Here is a bit of a communication failure that really just fits the process. I flew back from Ankara via Dusseldorf yesterday and arrived safely. My single checked bag however has yet to arrive.
Waiting by the carousel as all the other bags squeaked round is a rather lonely experience but near to hand was the "Arrivals service team". I had the sticky baggage tag issued in Ankara that has the original and connecting flight details listed. The clerk cheerfully took down a few details and issued a lost bag receipt and uploaded a few details to the World tracer lost baggage tracking service.
The receipt had a URL for an online tracking web page for the baggage search process that showed the details I had submitted. Unfortunately the on-line version showed an incorrect baggage tag number, the last digit being one out.

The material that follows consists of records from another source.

Machine-learning estimates for possibly hypothetical materials (not simulated directly):

With ML-r²SCAN, we obtain for Y2PtAs2 in No. 186 an interband ε2 (3 eV) of 11.

With ML-r²SCAN, we obtain for Mg3Zn2Al in Cmmm an absorption of a small sphere in water (700 to 1350 nm) of 1.2 μm²/μm³.

With ML-r²SCAN, we obtain for In4Cu3Sn2Pd27 in P4 a highest plasma frequency of 3.9 eV.

Calculations on Y2TiCu3 in No. 148 with ML-r²SCAN yield a Poisson ratio of 0.34.

Calculations on ScCoSeO6 in No. 9 (evaluated at temperature T = 300 K) with ML-r²SCAN+U yield a frequency below which heat is carried (90%) of 225 cm-1.

Calculations on glassy Si0.59Mg0.41OxNy (N/(N+O) = 0.36) with ML-r²SCAN+rVV10 (remark: a learned potential made the glass) yield a mean bond length of 1.86 Å.

Calculations on Si20BC18N in No. 25 (evaluated at temperature T = 300 K) with ML-r²SCAN yield a lattice thermal conductivity in 100 nm grains of 53 W/(m K).

Calculations on K4Rb2Ti3S3O6 in No. 10 with ML-r²SCAN shifted to the HSE06 gap yield an onset of direct absorption at 10 per μm of 4.3 eV.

Predictions of a model fitted to DFT for known or invented materials (not simulated directly)

When (Nb2O5)0.338(TeO2)0.621(Ta2O5)0.041 glass is calculated with ML-r2SCAN+rVV10 (remark: a learned potential made the glass), the tensile modulus is 60 GPa.
We ran ML-r2SCAN+rVV10 on (SnO2)0.508(GeO2)0.411(P2O5)0.081 glass (remark: a learned potential made the glass) and found that its tensile modulus is 77 GPa.
We ran ML-r2SCAN+rVV10 on amorphous As17C49Nb34 (remark: a learned potential made the glass) and found that its tensile modulus is 138 GPa.
We ran ML-r2SCAN+rVV10 on (In2O3)0.273(Ga2O3)0.198(Al2O3)0.182(SnO2)0.347 glass (remark: a learned potential made the glass) and found that its tensile modulus is 122 GPa.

Machine-learning estimates for possibly hypothetical materials (not simulated directly).

[ML-r2SCAN with HSE06 band edges] ErGa₃/GaAs(001) interface (remark: this method failed a lab check; 4f levels left out): Schottky barrier height for electrons = 0.36 eV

Such a flaw in the data was bound to fail the whole tracking service so I decided to call and correct the number.
Calling the Local Baggage Tracing office on the number listed on the receipt started a merry phone trail.
Calling 0800 408 1100 - gave the message "This number is no longer in service please redial another number."

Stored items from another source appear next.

Estimates, from a fitted model

Columns: ML-estimated highest phonon frequency [cm⁻¹]; ML-estimated Debye characteristic temperature [K]; ML-estimated melting point [kelvin]
Mn3As2H24C6N12 3203, 326, 547
CaAlAsS5 477, 300, 1006
BiOCl0.26Br0.74 506, 176, 904
AgRb2InF6 (Fm-3m, #225) 500, 239, 1046
MnAsSe3 292, 195, 912
CoH6SO7 3475, 433, 610
YbTm4Cr3SiO14 833, 496, 2284
GeMnS3 426, 262, 1114
SrGd2NiO5 746, 366, 2241
Ni2YNbO6 (R3) 771, 511, 2073
ZrCoN 522, 545, 2132
CeNCl 608, 312, 1612
NaRhIr2 263, 291, 1675
CeClO4 961, 278, 864
Cd3PtS3Cl 366, 200, 1201
PrB2BrO4 1430, 371, 1394
Cs2SeSO6 1155, 191, 773
MgGa2O3F2 (P4/nmm, #129) 787, 551, 1723
Ti6C5O 691, 867, 3091
CaIrF6 643, 208, 809
K2SrMn3Se8 267, 180, 1032
Zr(TeO4)2 906, 489, 1508
NaCr2SeF11 720, 311, 749
CsCuZn6 219, 240, 828
MgSc2PbO6 646, 491, 1995
Ga0.88Ag0.12Se (Fm-3m, #225) 280, 221, 1112
NaKPdC2 1828, 253, 1079
AgSeN2 1432, 154, 473
Ca3Fe2Co3O12 694, 538, 1592
GdCoO3 669, 463, 2041
Ca2FeH6 1781, 585, 1354
BiSb5O12 809, 375, 1450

ML estimates for materials that may not exist:

Calculations on LaMnNiHgF12 (Cmcm, #63) with ML-hybrid DFT (HSE06) yield an estimated band-gap energy of 2.36 eV.
Calculations on SrMgHCl2F (P4/nmm, #129) with ML-hybrid DFT (HSE06) yield an estimated band-gap energy of 6.08 eV.
Calculations on LuYV2O8 (I-4m2, #119) with ML-DD-RSH-CAM with spin-orbit coupling yield an estimated band-gap energy of 5.91 eV.
Calculations on LiHg2GaO4 (I-4, #82) with ML-hybrid DFT (HSE06) yield an estimated band-gap energy of 1.18 eV.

Estimates, from a fitted model

compound | ML-estimated total thermal conductivity [W/(cm K)]
Tl10As8S17: 0.0084
Hg2PdSe8V2: 0.0079
RbNd2HO3 (space group No. 71): 0.0165
TmCu2Si2: 0.500
DyAs5: 0.0213
CsLu(TeO4)2: 0.0247
N0.9Bi0.1: 0.0191
CoAgBr2Cl: 0.0066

Calling that number 0800 727800 - gave the message "This number is no longer in service please redial another number."
Calling that number 0844 493 0787 - gave a two level phone tree resulting in the message "Please call 0844 493 0785."

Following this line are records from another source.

crystal; symmetry; system; method; remark; result
amorphous Si29Ga12Ge10Te43Se6; -; -; ML-HSE; a learned potential made the glass; predicted band gap (tail states excluded) 1.7 eV
CuScSnTe2Se; Cmcm; Se migration by the interstitial mechanism, path: the easiest; ML-r²SCAN on a learned potential's paths; -; activation energy for migration 0.4 eV
CdBi2Se4; C2/m; -; ML-r²SCAN+rVV10; -; conduction-band effective mass 0.23 m_0
a-B₀.₉Lu₀.₁Te₁.₅ on top of GaN; -; -; ML-r²SCAN with hybrid band edges; "a learned potential made the glass; this method failed a lab check"; conduction-band offset ΔEc (B₀.₉Lu₀.₁Te₁.₅ relative to GaN) 1.3 eV
La3Y4Al7Au7; R-3m; -; ML-r²SCAN; -; intraband plasma frequency 2.7 eV
InVO4; P21/c; (011) surface; ML-r²SCAN; -; VBM depth below vacuum 8.0 eV
Cu₂TeSe₂S; Cc, #9; -; ML-r²SCAN+rVV10; -; effective hole mass 0.8 m_0
amorphous Sb30Ga58Te12; -; -; ML-HSE; a learned potential made the glass; predicted band gap (tail states excluded) 1.5 eV
Zr₂N(21-31) surface; P-31m, #162; -; ML-GGA-PBEsol; -; surface energy per unit area 2.2 J m-2
InHgAc₂; Pmma, #51; -; ML-r²SCAN; -; intraband plasma frequency 3.4 eV
SrMgPF; P4/nmm; Sr vacancy, in the growth that favours it most; ML-r²SCAN with HSE06 band edges; further charges may be stable; ΔHf (EF = E_VBM + Eg/2) 2.6 eV
Mn₂Ca₃O₇; I4/mmm, #139; oxygen monovacancy (V_O), optimal growth conditions for forming the defect; ML-r²SCAN with HSE06 band edges; further charges may be stable; ΔHf (EF = E_VBM + Eg/2) -0.6 eV
Au(111) deposited on GaPO₄(01−12) (berlinite type); -; -; ML-r²SCAN+rVV10 with HSE06 band edges; -; Schottky barrier Φn 2.8 eV
Ca impurity in Ta at T = 550 K; -; -; ML-r²SCAN; -; ΔG_seg at grain boundaries -1.2 eV
Ni₃Mg₄P₅; P4₂/mcm, #132; Ni/Mg site exchange, charge: 0; ML-r²SCAN; -; energy cost of swapping two nearby atoms 1.6 eV
AgTi(131) surface; Cmcm, #63; -; an ML model of the study of adsorption in HSE06 (starting from r²SCAN's structures); -; E_ads of CO (HSE06) -2.5 eV
Ni₃Pd(112) surface; I4/mmm, #139; -; ML-r²SCAN; -; work function 4.8 eV
Al₁₇Si₂C₁₁N₅; P2₁2₁2₁, #19; boron atom occupying a carbon lattice site (B_C), optimal growth conditions for forming the defect; ML-r²SCAN with HSE06 band edges; further charges may be stable; ΔHf (EF = E_VBM + Eg/2) 0.7 eV
CuS on Si(111), with segregated Mg; -; -; ML-r²SCAN with HSE06 band edges; this method failed a lab check; Schottky barrier Φn 0.4 eV
Sr5Zr3Ag6Ir3Au4; Cmc21; (100) surface; ML-r²SCAN; -; work function 3.3 eV
CsSnSb; Pnma; -; ML-r²SCAN; -; effective hole mass 1.2 m_0
AuAgBaS₂(221) surface; Cmme, #67; from the bulk band edges; ML-HSE; -; VBM depth below vacuum 4.7 eV
C15H10Cl4Fe2; P2; -; ML-r²SCAN+rVV10; -; predicted energy band gap 2.0 eV
amorphous Ge33Si13Se54; -; -; ML-r²SCAN+D3; a learned potential made the glass; formation energy per atom (ΔEf) -0.2 eV per atom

Calling that number eventually gave a vaguely helpful baggage tracing person. After updating the Baggage tag number to the correct value a search revealed that bag was likely to be still in Ankara. "A message will be sent and the bag hopefully delivered back to you." was the update. We will see how that turns out. Such a phone bounce around makes me think of an organisation held together with sticky tape and string. I hope that the planes are better maintained than this business processes.
The
IATA travellers faq as some useful information on lost baggage and its retrieval. Including the faq that "
globally 98.2% of all baggage travels with the passenger as planned" That works out at about 5 bags a plane going missing.
One item in the bag that I will be sad to loose was my trip reading
Time Restored - The Harrison timekeepers and R.T. Gould, the man who knew (almost) everything" by Jonathan Betts. This excellent biography of the restorer of the first experimental Marine chronometers follows it's subject through the interesting parts of his life. Staring with a brief naval career, an ugly divorce, through the intense restoration work and on to radio celebrity status. An intriguing life from the last century of a fragile genius who first restored the important Harrison "longitude" clocks.
As for that festering bag of washing with the book - if they don't get that bag back to me soon I am sure it will be declared a Bio-hazard and humanly destroyed.